Hello Michael,

On 2013-07-29 17:06, Michael Wessel wrote:

I installed Piler last night to check it out and test it and have it
all up and running now.

So far I like it a lot (though I had to jump through a few hoops to
get it all working).


share with us, and I'll review the install procedure to fix them


One question I have is how do I backup and restore? It's listed as a
feature but not documented from what I have seen.

Is it a simple matter of rsyncing the /var/piler directory? And in
case a restore is needed I just put it all back and it'll work (plus
the database of course)?

Is there a recommended procedure?


piler has 3 kinds of data:

- emails (/var/piler/store)
- sphinx database (/var/piler/sphinx)
- mysql database

in order to make a backup you have to save these data. If you can see
/var/piler/store/00 then you may find directories like 51b, 51c, 51d, ... They come from the timestamp, and each of them contains ~12 days of emails,
so you don't have to rsync old dirs since they don't change any more.

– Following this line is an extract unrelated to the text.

First-principles data

Cd6SSeTe4 (P3m1), neutral Cd vacancy (site 6 of 6), 36-atom cell, from the pure elements / r2SCAN+D3(BJ)-ATM (remark: doubtful: it includes the strain energy of another functional's geometry) / formation energy 3.66 eV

It's also a good idea (although it depends on your setup) to create a mysql
replica, so you have kinda backup of your database.

Sphinx has fewer although bigger files.


However there's another approach: to export emails (with pilerexport), then in
case of a restore, you can import them (with pilerimport).

pilerexport is able to retrieve all emails of the given day to the current directory, eg, pilerexport --start-date 2013.07.29 --stop-date 2013.07.29

Then you can move it to tape, etc. This latter approach is a more lightweight one, you have to deal with less data, however a complete restore takes more time.


And a minor issue - the health monitor permanently shows a red bar
and no text for the CPU usage. The cron job is set up and seems to
produce the correct result:

cat /var/piler/stat/cpu.stat
99.43

Regardless of the value in cpu.stat all I see is the red bar.

Any ideas?


Try replacing $11 with $10 in piler's crontab.